DIRECTIONS:
Using the text on the fidelis package, please answer these short questions, marking your answers the same way:
(a) Which version of R is given as the most recent as of 7/12/2019?
(b) What does the fidelis package use the rstudioapi package for?
(c) Which two packages are installed in the fifth step?

PAGE EXTRACT:
Automate data reporting with this R package!
You can install the development version from GitHub with:
# install.packages("devtools")
devtools::install_github("joshua-ruf/fidelis",
build_vignettes = T)
Follow these steps to get R and the fidelis package installed on Windows:
First, download and install the most recent version of R from
CRAN. As of 7/12/2019 that is 3.6.1 – if R
is already installed run R.version.string
to check your version.
Second, install RStudio. This is not strictly necessary, but the fidelis package makes use of the rstudioapi package for handling passwords, so it’s required to use some functions.
Third, Windows users need to install Rtools before installing the fidelis package. The installr package will handle the Rtools installation, simply run the code below and accept the default options.
install.packages('devtools')
# install devtools
if(Sys.info()['sysname'] == 'Windows' && !devtools::find_rtools()){
install.packages('installr');
installr::install.URL('https://cran.r-project.org/bin/windows/Rtools/Rtools35.exe')
}
# install Rtools if not already installed; as of 7/12/2019 3.5 is the recommended version
Fourth, install fidelis from Github.
devtools::install_github('joshua-ruf/fidelis',
dependencies = T,
build_vignettes = T)
Fifth, install tidyverse and openxlsx. This is optional, but both are highly useful packages.
install.packages(c('tidyverse', 'openxlsx'))
At the heart of the fidelis package is really just an efficient
integration of R with Greenplum/PostgreSQL. This section will serve as
the Hello World!

PROVIDED DATA:

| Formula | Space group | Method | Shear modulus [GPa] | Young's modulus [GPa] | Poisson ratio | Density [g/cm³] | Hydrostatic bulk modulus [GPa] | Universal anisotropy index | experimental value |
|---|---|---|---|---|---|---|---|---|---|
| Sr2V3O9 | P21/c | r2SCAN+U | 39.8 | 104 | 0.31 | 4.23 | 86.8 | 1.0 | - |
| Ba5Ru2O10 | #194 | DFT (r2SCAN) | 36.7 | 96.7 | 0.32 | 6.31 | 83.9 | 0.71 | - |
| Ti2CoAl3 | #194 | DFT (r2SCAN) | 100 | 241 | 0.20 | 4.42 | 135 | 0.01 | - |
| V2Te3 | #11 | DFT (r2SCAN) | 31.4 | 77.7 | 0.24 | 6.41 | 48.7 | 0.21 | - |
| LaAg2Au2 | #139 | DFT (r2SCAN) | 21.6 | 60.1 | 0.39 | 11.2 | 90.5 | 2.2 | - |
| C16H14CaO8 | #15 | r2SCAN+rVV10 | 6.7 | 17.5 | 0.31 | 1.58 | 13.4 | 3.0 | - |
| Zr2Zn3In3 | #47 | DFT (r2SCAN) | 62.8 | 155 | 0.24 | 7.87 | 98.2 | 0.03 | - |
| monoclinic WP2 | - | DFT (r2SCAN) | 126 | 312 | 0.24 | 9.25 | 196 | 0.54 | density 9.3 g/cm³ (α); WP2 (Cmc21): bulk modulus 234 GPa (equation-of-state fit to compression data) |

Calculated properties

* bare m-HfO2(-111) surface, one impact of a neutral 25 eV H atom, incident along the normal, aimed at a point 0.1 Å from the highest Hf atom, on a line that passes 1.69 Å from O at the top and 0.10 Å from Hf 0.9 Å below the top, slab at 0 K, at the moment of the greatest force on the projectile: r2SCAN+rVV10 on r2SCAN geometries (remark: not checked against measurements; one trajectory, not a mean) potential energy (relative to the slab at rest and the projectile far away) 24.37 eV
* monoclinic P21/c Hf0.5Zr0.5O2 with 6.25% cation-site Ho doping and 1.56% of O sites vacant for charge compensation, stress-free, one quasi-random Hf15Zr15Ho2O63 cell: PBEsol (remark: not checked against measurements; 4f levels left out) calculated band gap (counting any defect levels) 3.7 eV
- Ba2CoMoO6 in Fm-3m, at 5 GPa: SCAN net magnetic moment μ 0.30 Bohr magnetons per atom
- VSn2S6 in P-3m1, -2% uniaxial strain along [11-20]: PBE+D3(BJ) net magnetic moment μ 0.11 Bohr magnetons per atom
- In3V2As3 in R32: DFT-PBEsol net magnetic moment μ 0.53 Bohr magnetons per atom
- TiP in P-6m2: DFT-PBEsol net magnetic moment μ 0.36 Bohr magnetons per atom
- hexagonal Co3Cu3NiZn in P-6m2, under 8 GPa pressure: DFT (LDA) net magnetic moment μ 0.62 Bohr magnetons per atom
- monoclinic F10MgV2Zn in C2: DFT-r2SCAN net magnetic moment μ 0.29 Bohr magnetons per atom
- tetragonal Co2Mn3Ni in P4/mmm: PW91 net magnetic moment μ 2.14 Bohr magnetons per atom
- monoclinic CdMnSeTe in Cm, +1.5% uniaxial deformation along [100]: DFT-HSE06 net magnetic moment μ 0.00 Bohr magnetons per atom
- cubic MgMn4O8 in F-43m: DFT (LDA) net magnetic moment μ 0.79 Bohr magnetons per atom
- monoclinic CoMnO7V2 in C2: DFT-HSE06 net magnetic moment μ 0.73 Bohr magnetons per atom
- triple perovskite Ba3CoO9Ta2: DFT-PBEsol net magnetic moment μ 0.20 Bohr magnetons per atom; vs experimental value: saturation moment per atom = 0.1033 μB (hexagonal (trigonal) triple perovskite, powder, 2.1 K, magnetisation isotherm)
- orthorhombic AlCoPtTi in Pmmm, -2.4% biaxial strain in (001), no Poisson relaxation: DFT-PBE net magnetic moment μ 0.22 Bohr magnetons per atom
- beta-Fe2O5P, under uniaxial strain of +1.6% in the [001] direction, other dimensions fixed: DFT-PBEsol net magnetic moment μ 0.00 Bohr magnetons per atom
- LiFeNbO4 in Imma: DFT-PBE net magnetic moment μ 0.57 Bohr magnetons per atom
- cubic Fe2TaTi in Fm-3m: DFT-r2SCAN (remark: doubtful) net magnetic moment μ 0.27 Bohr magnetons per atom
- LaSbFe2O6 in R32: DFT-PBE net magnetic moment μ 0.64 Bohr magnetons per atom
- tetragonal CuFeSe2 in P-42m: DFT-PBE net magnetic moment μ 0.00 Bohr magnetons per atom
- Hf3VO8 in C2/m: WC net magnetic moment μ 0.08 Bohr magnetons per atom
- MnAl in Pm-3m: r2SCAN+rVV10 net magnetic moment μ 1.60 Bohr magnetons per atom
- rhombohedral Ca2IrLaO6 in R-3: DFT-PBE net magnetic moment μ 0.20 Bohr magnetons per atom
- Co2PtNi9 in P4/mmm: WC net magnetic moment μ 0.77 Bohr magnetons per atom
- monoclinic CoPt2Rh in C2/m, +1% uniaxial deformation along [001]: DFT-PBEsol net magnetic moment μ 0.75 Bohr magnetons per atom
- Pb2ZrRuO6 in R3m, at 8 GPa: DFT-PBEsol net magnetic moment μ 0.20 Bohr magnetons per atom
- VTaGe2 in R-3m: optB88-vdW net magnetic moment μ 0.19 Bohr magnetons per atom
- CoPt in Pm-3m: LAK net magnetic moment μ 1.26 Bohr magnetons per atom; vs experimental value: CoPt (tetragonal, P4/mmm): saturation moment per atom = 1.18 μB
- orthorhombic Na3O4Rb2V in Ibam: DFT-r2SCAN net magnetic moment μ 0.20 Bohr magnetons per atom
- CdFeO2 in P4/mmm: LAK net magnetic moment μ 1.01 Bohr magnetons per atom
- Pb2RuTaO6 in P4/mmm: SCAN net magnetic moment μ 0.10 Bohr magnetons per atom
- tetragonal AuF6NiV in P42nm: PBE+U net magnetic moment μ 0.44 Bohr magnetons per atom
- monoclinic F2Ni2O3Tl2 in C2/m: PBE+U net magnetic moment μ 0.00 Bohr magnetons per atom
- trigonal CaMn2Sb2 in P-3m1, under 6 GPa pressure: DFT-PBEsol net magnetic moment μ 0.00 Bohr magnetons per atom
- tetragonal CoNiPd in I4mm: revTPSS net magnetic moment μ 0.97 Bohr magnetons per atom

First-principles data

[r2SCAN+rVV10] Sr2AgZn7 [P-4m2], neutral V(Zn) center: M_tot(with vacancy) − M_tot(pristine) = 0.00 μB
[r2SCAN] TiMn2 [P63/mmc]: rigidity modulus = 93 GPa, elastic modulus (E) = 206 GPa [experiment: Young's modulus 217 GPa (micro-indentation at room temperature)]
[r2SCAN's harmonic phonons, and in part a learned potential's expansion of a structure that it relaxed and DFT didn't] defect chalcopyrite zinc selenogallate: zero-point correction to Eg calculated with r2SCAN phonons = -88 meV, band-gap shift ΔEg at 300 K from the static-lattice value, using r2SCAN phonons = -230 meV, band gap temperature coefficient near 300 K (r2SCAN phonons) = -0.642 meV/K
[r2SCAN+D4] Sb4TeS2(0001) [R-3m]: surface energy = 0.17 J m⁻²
* * *
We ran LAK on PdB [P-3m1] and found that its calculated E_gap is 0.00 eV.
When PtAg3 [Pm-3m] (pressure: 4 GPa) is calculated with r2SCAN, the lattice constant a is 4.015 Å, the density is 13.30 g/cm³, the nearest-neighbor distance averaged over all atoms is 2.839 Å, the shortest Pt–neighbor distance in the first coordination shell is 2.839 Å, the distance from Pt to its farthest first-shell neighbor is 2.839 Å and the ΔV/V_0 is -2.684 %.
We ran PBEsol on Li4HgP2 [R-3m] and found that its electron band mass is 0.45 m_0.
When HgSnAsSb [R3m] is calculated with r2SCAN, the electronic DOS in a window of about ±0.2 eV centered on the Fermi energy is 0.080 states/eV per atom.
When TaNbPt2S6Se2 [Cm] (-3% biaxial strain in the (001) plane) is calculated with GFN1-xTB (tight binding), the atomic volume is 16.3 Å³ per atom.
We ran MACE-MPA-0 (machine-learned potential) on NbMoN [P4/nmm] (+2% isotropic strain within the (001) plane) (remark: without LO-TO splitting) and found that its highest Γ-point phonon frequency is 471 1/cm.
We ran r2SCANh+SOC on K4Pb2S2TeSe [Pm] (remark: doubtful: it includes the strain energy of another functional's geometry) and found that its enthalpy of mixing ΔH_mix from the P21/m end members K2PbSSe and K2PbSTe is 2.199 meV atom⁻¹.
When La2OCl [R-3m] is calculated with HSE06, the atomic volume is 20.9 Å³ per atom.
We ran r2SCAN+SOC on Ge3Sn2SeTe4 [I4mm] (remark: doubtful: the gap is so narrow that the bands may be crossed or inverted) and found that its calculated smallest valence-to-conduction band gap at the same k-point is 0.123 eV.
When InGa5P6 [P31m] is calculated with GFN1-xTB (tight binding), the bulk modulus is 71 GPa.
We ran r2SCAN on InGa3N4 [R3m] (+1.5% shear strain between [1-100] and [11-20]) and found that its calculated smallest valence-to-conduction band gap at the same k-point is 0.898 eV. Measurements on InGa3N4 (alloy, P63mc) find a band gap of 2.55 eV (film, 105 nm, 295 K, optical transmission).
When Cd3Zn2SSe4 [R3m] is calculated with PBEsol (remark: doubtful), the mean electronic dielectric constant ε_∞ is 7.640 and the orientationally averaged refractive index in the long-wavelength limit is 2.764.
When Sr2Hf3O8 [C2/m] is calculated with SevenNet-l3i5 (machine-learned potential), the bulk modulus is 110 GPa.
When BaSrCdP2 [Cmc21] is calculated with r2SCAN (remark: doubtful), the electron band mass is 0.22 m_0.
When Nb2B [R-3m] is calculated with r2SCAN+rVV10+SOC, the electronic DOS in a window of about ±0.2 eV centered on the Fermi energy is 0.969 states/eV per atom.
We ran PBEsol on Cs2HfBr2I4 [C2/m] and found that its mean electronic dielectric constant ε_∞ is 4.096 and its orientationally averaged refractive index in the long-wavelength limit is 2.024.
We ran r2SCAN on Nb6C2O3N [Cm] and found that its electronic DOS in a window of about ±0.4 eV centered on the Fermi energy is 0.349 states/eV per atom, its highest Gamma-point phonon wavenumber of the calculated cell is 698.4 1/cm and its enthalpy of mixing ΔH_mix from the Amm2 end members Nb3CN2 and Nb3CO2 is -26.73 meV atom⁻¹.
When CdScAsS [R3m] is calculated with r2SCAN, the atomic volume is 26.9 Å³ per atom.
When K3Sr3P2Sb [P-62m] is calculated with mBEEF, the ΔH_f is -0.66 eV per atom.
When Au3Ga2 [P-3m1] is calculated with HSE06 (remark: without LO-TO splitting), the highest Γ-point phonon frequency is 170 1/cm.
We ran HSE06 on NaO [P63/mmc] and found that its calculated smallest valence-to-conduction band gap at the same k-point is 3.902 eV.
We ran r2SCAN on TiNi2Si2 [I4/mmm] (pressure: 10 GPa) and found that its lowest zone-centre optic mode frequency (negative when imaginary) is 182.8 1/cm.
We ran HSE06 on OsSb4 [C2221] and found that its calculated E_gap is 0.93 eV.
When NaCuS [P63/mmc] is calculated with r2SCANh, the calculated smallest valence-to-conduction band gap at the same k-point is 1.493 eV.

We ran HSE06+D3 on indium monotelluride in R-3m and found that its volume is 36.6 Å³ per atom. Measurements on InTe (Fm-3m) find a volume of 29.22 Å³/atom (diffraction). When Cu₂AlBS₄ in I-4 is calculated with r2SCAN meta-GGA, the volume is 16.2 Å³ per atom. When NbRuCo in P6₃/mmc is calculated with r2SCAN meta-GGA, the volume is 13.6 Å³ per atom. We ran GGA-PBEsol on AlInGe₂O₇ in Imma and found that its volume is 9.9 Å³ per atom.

COMPLETED TASK:
(a) 3.6.1
(b) Handling passwords
(c) tidyverse and openxlsx